### [TASK]
Copy out every line in the entries below that includes "uniaxially".
*** Opening of TASK INPUTS ***
Calculated properties

[PET-OMat-S+D3(BJ) (machine-learned potential)] ordered GaTe0.5Se0.5, 2D sheet, +4.5% uniaxial strain along the shortest lattice vector (remark: without LO-TO splitting): highest zone-center phonon frequency = 281 cm⁻¹
[PET-MAD-S 1.6 (machine-learned potential)] AgK2Br3 in P-3m1, #164: shear modulus (Hill average) = 7.47 GPa, Young's modulus (Hill average) = 20.16 GPa, elastic constant C11 = 29.56 GPa, elastic constant C12 = 19.54 GPa, elastic constant C13 = 17.78 GPa, elastic constant C33 = 30.51 GPa
[DFT-PBE] ordered Ga0.5Al0.5Bi in P3m1, #156, uniaxially strained by -3% along [0001]: volume = 33 Å³ per atom
[DFT (LDA)] TlYBr4 in Cmmm, #65, uniaxially strained by +2.25% along [001]: calculated smallest direct gap = 2.492 eV
[DFT-PBEsol] NaCl-type SrS, uniaxially strained by +3% along [001] (remark: without LO-TO splitting): highest zone-center phonon frequency = 189 cm⁻¹ [expt.: unstrained SrS (Fm-3m): zone-centre TO phonon = 185 cm⁻¹]
[DFT (LDA)] Ca2Si2S3Te3 in C2/m, #12: volume = 23 Å³ per atom
[DFT-r2SCAN] Mn2CoFe in P4/mmm (remark: doubtful): formation energy = 0.0 eV per atom
[DFT-HSE06] ordered Si0.5Ge0.5 in Pm, #6: calculated band gap = 0.9 eV [expt.: Si0.5Ge0.5 (alloy, amorphous): optical gap = 1.43 eV (film, hydrogenated a-Si,Ge:H, about 50 at.% Ge, magnetron sputtered, Tauc plot)]
[DFT-PBE] rock-salt HfN in Fm-3m: density of states within about 0.2 eV of the Fermi level = 0.302 states/eV per atom, mean Fermi velocity = 10.99 10⁵ m/s, shear modulus (Hill average) = 162.6 GPa, Young's modulus (Hill average) = 406.2 GPa, elastic constant C11 = 584.9 GPa, elastic constant C12 = 112.2 GPa [expt.: shear modulus = 141 GPa (isotropic average), Young's modulus = 420 GPa (ceramic, 298 K, stoichiometric, porosity unknown), C11 = 679 GPa (295 K, neutron scattering), C12 = 119 GPa (rock salt)]
[DFT-PBE] IrCo3Si4 in R3, -3% biaxial strain in the (0001) plane: strain normal to the (0001) plane = 2.701 %
[PW91] ilmenite-type NiMnO3, +4.5% uniaxial deformation along [1-100], cell otherwise fixed (remark: not the ground state): net magnetic moment = 1.0 μB per atom [expt.: unstrained NiMnO3 (R-3): saturation moment per atom = 0.088 μB (298 K, room temperature, not ground state)]
[DFT-PBEsol] Pt5AgCu3Al3 in P2/m: formation energy = -0.6 eV per atom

[PBEsol0] ZnCdMgO₃ (space group No. 156), under 10 GPa pressure: calculated band gap = 2.68 eV
[PBEsol+SOC] Al3BP4 (space group Amm2), on the lattice of Ga3BP4: calculated band gap = 0.86 eV
[r²SCAN+rVV10] AuI (space group P-3m1): calculated band gap = 0.57 eV
[HSE06 hybrid DFT] CuNiLa₂ (space group No. 38), at the lattice parameters of La₂PdCu: calculated band gap = 0.00 eV
[LDA (VWN)] CuRhZrSc (space group No. 216): calculated band gap = 0.00 eV
[PBEsol+D3] Cu2ZnGeTe3S (space group Cm), +3.6% uniaxial strain along [010]: calculated band gap = 0.00 eV
[DFT (PBEsol)] CuNiIn₂ (space group No. 123): calculated band gap = 0.00 eV
[r2SCAN meta-GGA] TaZrLa₂Ge₂ (space group No. 71): calculated band gap = 0.00 eV
[HSE06 hybrid DFT] Zn₃Hg₂MgS₆ (space group No. 156), under 0.5 GPa pressure: calculated band gap = 1.86 eV
[HSE06 hybrid DFT] MoTa₃ (space group No. 63): calculated band gap = 0.00 eV
[GW (G0W0 from r²SCAN)] ordered Cd₀.₅Hg₀.₅Se (space group No. 8): calculated band gap = 0.47 eV
[DFT (PBEsol)] BaPbTe2 (space group R-3m), on the lattice of BaCaTe2: calculated band gap = 1.54 eV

Computed values

At the r²SCAN level, Ni segregant at the Ti-terminated Cu(111)/TiN(111) coincidence interface (A = 0.66 nm² per solute, coincidence lattice of 4:3 surface meshes, azimuthal rotation 30°, TiN strained by -2.4% and -2.4%) (remark: not checked against measurements; an idealized interface, with no sites tried inside the TiN; the conductor would break within itself first) shows a free-surface segregation energy of a solute from a substitutional site in bulk Cu to the Cu fracture surface (negative if bound) of 0.03 eV.

At the HSE level, O-site vacancy in 1:1 In:Zn amorphous oxide (cation atomic ratio) (Δμ = 0 relative to ½O₂, EF = CBM, sample 6 with 162 atoms) (remark: a learned potential made the glass; not checked against measurements) shows a formation energy at the most stable site in charge state +2 of 1.90 eV and a formation energy at the most stable site in charge state 0 of 2.32 eV.

According to harmonic transition-state theory on optB88-vdW//rev-vdW-DF2, the Langmuir–Hinshelwood step cyclo[C(CH₂CH₂)CHCHCHCHCH](a) + O(a) → cyclo[C(CHCH₂)CHCHCHCHCH](a) + OH(a) over Ru(10-15) (remark: the same calculation in rev-vdW-DF2 missed its lab check on barriers; a lower path, on which other bonds change too, may exist) has a log10 of the forward rate constant in s⁻¹ at 200 °C, per site at unit coverages of -3.1, a log10 of the forward rate constant in s⁻¹ at 300 °C, per site at unit coverages of -0.3, a log10 of the forward rate constant in s⁻¹ at 400 °C, per site at unit coverages of 1.6 and a log10 of the site-normalized backward rate constant in s⁻¹ at unit coverages, 300 °C of -3.4.

According to B2GP-PLYP-D3(BJ)//ωB97X-D3(BJ), dissociative electron attachment to gas-phase WOCl₄(C₂H₄) yielding Cl⁻ and WOCl₃(C₂H₄) (remark: not checked against measurements) has a minimum energy thermochemically required for the reaction at 0 K of -0.69 eV.

At the HSE level, an As substitutional on Ga (AsGa) in Ga1 N1 (charge +1, spin 1/2, about C3v symmetry, nucleus: N with 1 As at 1.91 Å and 3 Ga at 1.99 to 2.01 Å, 3.36 Å from the atom with the most spin, mean of 3 alike) (remark: this charge is never the stable one) shows an atomic p spin population ρp (PAW sphere) of 0.069 electrons.

According to r2SCAN-D4/SMD//B3LYP-D4, Ge–Si bond cleavage in Ge(OH)₃-SiH₃ (a cluster model of SiGe) by F⁻ in aqueous solution (3 additional explicit water molecules, 1 M etchant, associative mechanism) (remark: this method missed its lab check; ωB97M-V's barriers for Ge and SiGe are far above those from measured etch rates) has a maximum Gibbs energy rise from the reactants or any minimum to a later transition state at 25 °C of 134.5 kJ/mol and a log10 of the Eyring rate constant per bond (s⁻¹) at 25 °C and 1 M etchant of -10.8.

According to r2SCAN on r2SCAN+rVV10 geometries, intact adsorbed CF4 on clean α-Al₂O₃(0001) (surface concentration Γ = 0.73 nm⁻²) has a change in vacuum level on adsorption (after minus before) of -0.34 eV.

According to r2SCAN ΔSCF on r2SCAN+rVV10 geometries, a C atom (in C2H4; bonded to 2 H and C, and to Si of the surface) of reacted C2H4 (inserted into a surface Si-O bond) on dehydrated amorphous SiO₂ surface exposing strained silicon atoms and bearing 1.4 free OH groups per square nanometer (surface concentration Γ = 0.69 nm⁻²) (remark: not checked against measurements; one small patch, and a learned potential made the glass; the surface is metastable, as it has a lower form; other products may be lower) has a C 1s binding energy shift relative to C bonded to 2 H and C in gas-phase C₂H₄ of -0.44 eV, a C 1s BE shift due to initial-state effects (ref. C bound to 2 H and C in C₂H₄ vapour) of 0.60 eV and a relaxation contribution to the C 1s chemical shift, referenced to carbon bonded to 2 H and one C in the free C₂H₄ molecule of -1.04 eV.

At the r2SCAN + spin-orbit coupling + Boltzmann transport with a constant mean free path level, LuNiP in P63/mmc (r2SCAN structure) (remark: not checked against measurements) shows a relative resistivity change in a transverse magnetic field (orbital effect, averaged over three axes, B times mean free path of 100 T nm) of 1.4 %, a relative resistivity change in a transverse magnetic field (orbital effect, averaged over three axes, B times mean free path of 1000 T nm) of 33 %, an orbital LMR at B × MFP = 100 T nm (mean of three axes) of 0.097 % and an orbital LMR at B × MFP = 1000 T nm (mean of three axes) of 2.6 %.

At the r2SCAN-D4//ωB97X-D3(BJ) level, the reactant complex of the gas-phase silylation Cu(Me-amd) + SiH4 → Cu(SiH3) + HMe-amd (singlet; HMe-amd: N,N'-dimethylacetamidine, Me-amd: N,N'-dimethylacetamidinate) (remark: not checked against measurements) shows a ΔH(298 K) relative to separated reactants of -130.7 kJ/mol.

According to optB88-vdW on rev-vdW-DF2 geometries, an ordered monolayer of the thiol C4H10S (R-SH → RS* + ½ H2, R = butyl) on pristine (111) facet of Pt (grafting density 3.75 molecules/nm², 1 per simulation cell) (remark: not checked against measurements) has a reaction energy per molecule relative to the uncoated surface and gas-phase molecules (negative = favorable) of -1.88 eV.

At the RPBE//rev-vdW-DF2 level, the elementary step CCHCHCC* + * → CHCC* + CHC* on Mo(110) (remark: not checked against measurements) shows a reaction energy for separately adsorbed reactants and products of -0.21 eV.

According to r²SCAN, an Au substitutional on Al (AuAl) in Al1 Ni1 in Pm-3m, #221 (remark: not checked against measurements) has a heat of solution of gold (references: bulk Au and bulk Al) of 1.51 eV.

At the RPBE//rev-vdW-DF2 level, the reaction WOF3* → WOF2* + F* on W(110) shows an activation barrier relative to the adsorbed reactant of 0.76 eV.

According to HSE, O on N's site next to a vacancy of N in Si2N2O in Cmc21 (charge -1, spin 1/2, about C1 symmetry, nucleus: Si with 1 O at 1.64 Å and 3 N at 1.69 to 1.75 Å, 3.31 Å from the atom with the most spin) (remark: the isotropic part lacks core polarization) has a smallest-magnitude principal value of the ²⁹Si hyperfine tensor of -56.3 MHz, a middle principal silicon-29 HFC value by magnitude of -56.5 MHz and a silicon-29 hyperfine interaction along the principal axis of strongest coupling of -66.4 MHz.

At the B3LYP-D4/C-PCM level, the second intermediate in the aqueous cleavage of the Si-O bond of Si(OSiH3)3-OH (a cluster model of SiO2) by water (3 further explicit waters, in pure water, associative path; at this point: adduct) shows a Si–O_LG distance (LG: leaving group) of 1.694 angstrom.

According to rev-vdW-DF2, the surface ring cyclo[CCCH₂CCHCHCHCH] on Si-terminated PtSi(011) (in the setting with b < a < c) has a net QTAIM charge on the adsorbate of -1.81 e, a ΔWF on adsorption, 1.58 nm² per adsorbate of -0.55 eV and a highest unscaled harmonic adsorbate frequency ω_max of 3049 cm⁻¹.

At the r2SCAN+rVV10//rev-vdW-DF2 level, the elementary step *SiIOC(CH₃)(CHC(CH₃)(O)) → *acac + *SiI over Si-terminated RhSi(011) (MnP-type cell with b < a < c) (acac: acetylacetonate) (remark: not checked against measurements) shows a reaction energy for separately adsorbed reactants and products of 1.04 eV.

According to HSE06 (partly with r2SCAN force constants) + T-matrix and Boltzmann transport, Fe on C's site in 3C-SiC in F-43m (charge +2, 2 unpaired electrons, Fe relaxed off the site, like an interstitial beside a vacancy, no free-carrier scattering, 1e20 defects/cm³) (remark: the same calculation in r2SCAN missed its lab check on dopants that give free carriers; the defect's scattering is probably a little low; leaves out scattering by the defect's spin or reorientation; may not be converged in the phonon mesh; from a small supercell, whose images affect the defect strongly) has a drop in κ_lat at room temperature of 63 % and a defect-induced thermal resistivity at room temperature of 3.2 m K/kW.

According to dielectric-dependent range-separated hybrid r2SCAN, I on Se's site in free-standing monolayer 2H-MoSe2 (remark: a further charge may be stable) has an equilibrium charge state at midgap of 1 e, a q_max (stable charge states) of 1 e and a lower limit of the stable charge-state range of -1 e.

At the ωB97M-V/SMD//B3LYP-D4 level, the aqueous cleavage of the Si-O bond of Si(CH3)3-OSi(OH)3 (a cluster model of a silylated oxide or low-k film) by two HF (direct reaction with 1 M pre-associated etchant without forming an adduct, 3 extra explicit solvent waters) (remark: this method missed its lab check) shows a Gibbs free energy of association of the separated reactants into the reactant complex at 25 °C of 30.5 kJ/mol, a ΔG(25 °C) for separated reactants → TS (Si–O cleavage with Si–F formation and 5 H transfers) of 90.9 kJ/mol and a ΔG(separated reactants → product complex) at 25 °C of 12.0 kJ/mol.

According to r²SCAN, an O atom (bonded to 1 In, 1 Ga and 1 Zn; 3.77 Å from the defect) at interstitial H (charge -1; as H on metal; nearest metals Zn at 1.6 Å, Ga at 2.0 Å, Zn at 2.2 Å, Zn at 2.8 Å and Ga at 2.9 Å) in amorphous InGaZnO4 (cooled at 3 K/ps) (remark: such values missed their lab check; a learned potential made the glass; usually not the lowest form at this charge) has a C_Q(¹⁷O) of 4.42 MHz and an asymmetry ηQ of the quadrupole coupling tensor of 0.43.

At the HSE06 on r2SCAN+rVV10 geometries level, polar orthorhombic ZrO₂ (space group 29) with a cation-site Si fraction of 6.25% (zero stress, single Zr₃₀Si₂O₆₄ SQS, homogeneous polarization switching via Pbcm, O ions crossing the cation planes) (remark: not checked against measurements) shows an energy barrier for polarization reversal of 198.9 meV per formula unit.

According to r²SCAN, an O atom (bonded to 3 Ga; 3.14 Å from the defect) at an O vacancy (charge 0; the missing O was bonded to 3 Ga; nearest metals Ga at 1.5 Å, Ga at 1.7 Å, Ga at 2.2 Å, Ga at 3.3 Å and Ga at 3.5 Å) in non-crystalline Ga₂O₃ (remark: not checked against measurements; a learned potential made the glass; with the core hole its sign may differ) has an O 1s BE shift (initial state only) vs. mean O BE of the defect-free film of 0.03 eV and an initial-state chemical shift of the O 1s XPS binding energy from the same atom's defect-free value of -0.04 eV.

At the CCSD(T)//ωB97X-D3(BJ) level, the gas-phase DEA reaction HNiPr₂ + e⁻ → (CH₃)₂CHNHC(CH₃)₂⁻ + H (parent molecule: diisopropylamine) (remark: not checked against measurements) shows a minimum energy thermochemically required for the reaction at 0 K of 3.89 eV.

At the PBE0-D3(BJ)//ωB97X-D3(BJ) level, the gas-phase dissociative ionization e⁻ + CMe2 → CMe⁺ + CH3 + 2 e⁻ (remark: not checked against measurements; a ground state's spin is unsure) shows a minimum energy thermochemically required for the reaction at 0 K of 12.08 eV.

According to HSE06 (partly with r2SCAN force constants) + T-matrix and Boltzmann transport, a F substitutional on Sb (FSb) in Ga1 Sb1 (1×10²⁰ cm⁻³ neutral defects, fluorine relaxed off-site into a vacancy–interstitial-like configuration) (remark: the same calculation in r2SCAN missed its lab check; from a small supercell, whose images affect the defect strongly) has a drop in κ_lat at room temperature of 67 % and a defect-induced thermal resistivity at room temperature of 49 m K/kW.

At the ωB97M-V/SMD//B3LYP-D4 with no outer waters level, [AuI(H₂O)] dissolved in water (linear structure, 2S + 1 = 1) shows an intrinsic atomic orbital partial charge on gold of 0.40 e, a net charge on the I ligand from IAO population analysis of -0.55 e, an IAO fragment charge of coordinated H2O of 0.15 e and a most positive IAO partial charge among the hydrogen atoms of 0.448 e.

At the r2SCAN+rVV10//rev-vdW-DF2 level, C₂H₆* → C₂H₅* + H* on Rh(211) (remark: the same calculation in rev-vdW-DF2 missed its lab check; the slab's lower magnetic state isn't used) shows an activation barrier relative to the adsorbed reactant of 0.46 eV and a transition-state energy referenced to the vapour-phase reactant of -0.09 eV.

According to LAK on r2SCAN geometries, 4H-SiC (P63mc) with Sn on 2.08% of the C sites (1.0×10²¹ cm⁻³) (periodic array of neutral dopants, site beside 4 Si (hexagonal), at the undoped r2SCAN lattice, site symmetry 3m, no spin-orbit coupling) (remark: not checked against measurements; another form is close in energy, and other methods may prefer it; the valence band edge is ill-defined) has a computed mean energy of the Sn p level in the gap (above the valence band edge) of 0.69 eV, a computed bottom of the Sn p level in the gap (above the valence band edge) of 0.54 eV, a computed top of the Sn p level in the gap (above the valence band edge) of 0.84 eV, a Sn p gap-state occupancy of 100 % and a share on Sn of the Sn p level in the gap of 34 %.

At the r2SCAN+rVV10 level, HfCp2Cl2 adsorbed on amorphous HfO2 with 6.7 OH per nm² (molecular adsorption, coverage 0.84 nm⁻²) (remark: one small patch, and a learned potential made the glass) shows a surface distortion energy of 0.09 eV, a deformation energy of the adsorbate of 0.03 eV, an interaction term of the adsorption energy, with adsorbate and surface in their deformed geometries of -1.44 eV and a non-local dispersion part of the adsorption energy of -0.72 eV.

According to RPBE, ordered Mg₀.₅Zn₀.₅Ag in Fm-3m, #225 (remark: not checked against measurements) has a Fermi surface area (both spin channels included) of 33.4 Å⁻², an average carrier speed at the Fermi level of 13.5 ×10⁵ m/s and a g(EF), electronic density of states per atom at the Fermi level of 0.279 states/(eV atom).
*** Close of TASK INPUTS ***
### [SOLUTION TO THE PROBLEM]
[DFT-PBE] ordered Ga0.5Al0.5Bi in P3m1, #156, uniaxially strained by -3% along [0001]: volume = 33 Å³ per atom
[DFT (LDA)] TlYBr4 in Cmmm, #65, uniaxially strained by +2.25% along [001]: calculated smallest direct gap = 2.492 eV
[DFT-PBEsol] NaCl-type SrS, uniaxially strained by +3% along [001] (remark: without LO-TO splitting): highest zone-center phonon frequency = 189 cm⁻¹ [expt.: unstrained SrS (Fm-3m): zone-centre TO phonon = 185 cm⁻¹]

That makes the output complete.